In the second column of table 5 we present estimates of a more flexible model where
the impact of distance on secondary school attendance varies with X. In particular, we
interact distance to school with age (which, for a fixed year, also captures cohort),
religion, parental education, and rural residence. It is useful to estimate this richer model
for two related reasons. First, it is much more flexible than the model in column 1.
Second, because by allowing the impact of the instrument to vary will the variables in X
we allow the effect of the instrument to vary more. As a result, the standard errors in the
IV estimates and in the selection model are smaller than if we just use the model in
column 1. Therefore, the basic estimates in this paper will come from this model, while
estimates of the simpler model are presented in the appendix (we discuss them below).
Notice also that table 5 displays p-values for tests of the null hypothesis that distance
to school does not affect upper secondary school attendance. In column 1, we look to the
single coefficient on distance, while in column 2 we perform a joint test on all
coefficients involving distance. In both columns we reject that distance to school does not
determine upper secondary school attendance.
There is another important reason why condition ii) may be violated. If regions where
schools are abundant are also regions where other infrastructure is also abundant, then we
may be confounding the impact of school availability on wages with the impact of other
14
infrastructure on wages (see the argument in Jalan and Ravallion, 2002). This will be true
unless labor is perfectly mobile, which is unlikely to be the case in Indonesia.
However, we include detailed regional controls in our models which should absorb
much of this variation. Therefore, our argument is that our assumption is valid
conditional on all the controls we have in the model. In addition, we show that removing
these detailed regional controls hardly affects our results, which indicates that this
problem is unlikely to be that important in our setting. Perhaps, as Duflo (2004) argues,
the response of other infrastructure (be it private or public) to school construction and to
a better skilled workforce is very slow.

+===+

**Exercise aim:**
Please answer these from the text on distance to school and secondary school attendance:
1. With which four variables is distance to school interacted in the more flexible model?
2. What kind of test is performed in column 2 of table 5, and on which coefficients?
3. How much does removing the detailed regional controls affect the results?

**Available data:**
+===+

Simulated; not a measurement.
{"formula": "ZrAlSb2", "space_group": "Amm2", "property": "optical response and colour of a metal", "method": {"name": "r²SCAN", "program": "dft", "known_error": "In our tests on 21 metals, its reflectance near 633 nm missed the measured one by 4 percentage points in the median, but by 19 to 28 in copper, TiN and AuAl₂, and in an earlier test by 38 in VN."}, "notes": ["The spectrum is that of independent particles, without local fields or spin–orbit coupling. The free electrons' damping isn't calculated, but taken as 0.1 eV. The transitions between bands are smeared by 0.1 eV, and their lifetimes, which would smooth peaks and dips, are left out.", "A reflectance is a flat surface's at normal incidence, and the colour is that of its mirror reflection in daylight. They and ε are means over polarisations. The film is free-standing and has that mean ε, and the sunlight is AM1.5G. The sphere is far smaller than the wavelength, and a value for a range is a mean over photon energy.", "The lowest plasmon is taken as the first energy at which ε₁ rises through zero with an ε₂ under 2, or under 5 if that zero is sharp. The strongest peak of energy loss can lie far higher. Over 8 eV ε₁ often grazes zero, so the plasmon can be many eV wide, and another zero could have counted. Its energy hasn't been tested against measurement."], "structure": {"cell": {"a": 4.135, "b": 3.952, "c": 11.255}, "sites": [["Zr", "2a", 0, 0, 0], ["Al", "2b", 0.5, 0, 0.1854], ["Sb", "2a", 0, 0, 0.7088], ["Sb", "2b", 0.5, 0, 0.4231]], "relaxed_in": "r²SCAN", "starting_structure": "a calculated one from the Alexandria database"}, "values": {"unscreened_plasma_energy_of_free_electrons_eV": 4.25, "least_unscreened_plasma_energy_over_polarisations_eV": 1.78, "polarisation_of_plasmon_and_onset": "along b", "lowest_plasmon_eV": 16.54, "interband_onset_eV": null, "reflectance_percent": {"450 nm": 51, "550 nm": 49, "633 nm": 48, "650 nm": 48}, "permittivity_at_633_nm": {"ε1": 12, "ε2": 18}, "interband_ε2": {"0.5 eV": 33, "0.75 eV": 33, "1 eV": 20, "1.25 eV": 13, "1.5 eV": 15, "2 eV": 19, "3 eV": 21, "5 eV": 12}, "colour_CIELAB": {"L*": 76, "a*": 1, "b*": -1, "C*": 2}, "sunlight_absorbed_by_an_opaque_piece_percent": 47, "daylight_through_a_10_nm_film_percent": 22, "width_of_hyperbolic_range_eV": 0.0, "absorption_of_a_small_sphere_in_water_um2_per_um3": {"400 to 700 nm": 10, "700 to 1350 nm": 5.9}, "mean_interband_ε2_from_800_to_2500_nm": 23}, "ground_state": {"method": "r²SCAN", "program": "dft", "energy_above_hull_meV_per_atom": 62, "magnetic_order": "none"}, "notes_on_the_results": {"notes": ["The free electrons' plasma energy is 4.25 eV (4.8 along a, 5.3 along b and 1.8 along c). The plasmon is given for light polarised along b, where the crystal conducts best. That polarisation's ε₁ first rises through zero at 1.36 eV, but with an ε₂ of 12 that is too damped to count as a plasmon. The lowest zero that is sharp, or has little loss, is the plasmon at 16.54 eV.", "Up to 8 eV, the mean ε₂ of the transitions between bands has local peaks of 37 at 0.6 eV and 22 at 2.8 eV. For light polarised along b, the ε₂ of the transitions between bands is already over 1 at 0.3 eV, the lowest energy that is looked at, so no onset is given. A clear window, in which it stays under 1 just above the plasmon, is looked for only where the plasmon lies under 5 eV.", "At 633 nm, depending on the polarisation, it reflects 45% along a, 51% along b and 49% along c, a contrast of 5 points by the unrounded values.", "Between 0.5 and 5 eV, a small sphere of it in water absorbs with its most prominent peak at 1.28 eV, where its cross-section for each volume is 7.3 μm² per μm³ and ε is −4.0 + 12i for the polarisation that absorbs most. By 5 eV that cross-section has risen further, to 44. The sphere's plasmon needs ε₁ near −3.5 and a small ε₂.", "From 0.3 eV, the lowest energy that is looked at, to 1.36 eV, ε₁ is negative for one polarisation and positive for another, and that is the widest of several such stretches. But to count as hyperbolic it has to be larger in size than ε₂ in both, and no such range is 0.05 eV wide. Within that stretch it comes nearest at 0.38 eV, where ε is −97 + 76i along a, −144 + 74i along b and 28 + 35i along c."]}, "run_times": {"this_property": ["r²SCAN single point with independent-particle optics (4 atoms, 672 k-points, 336-point k-mesh for the optics, 55 bands, k·p interpolation between the k-points): 32 s on 4 vCPUs (AMD EPYC)."]}}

+===+

**Task result:**
1. Age, religion, parental education, and rural residence.
2. A joint test on all coefficients involving distance.
3. It hardly affects them.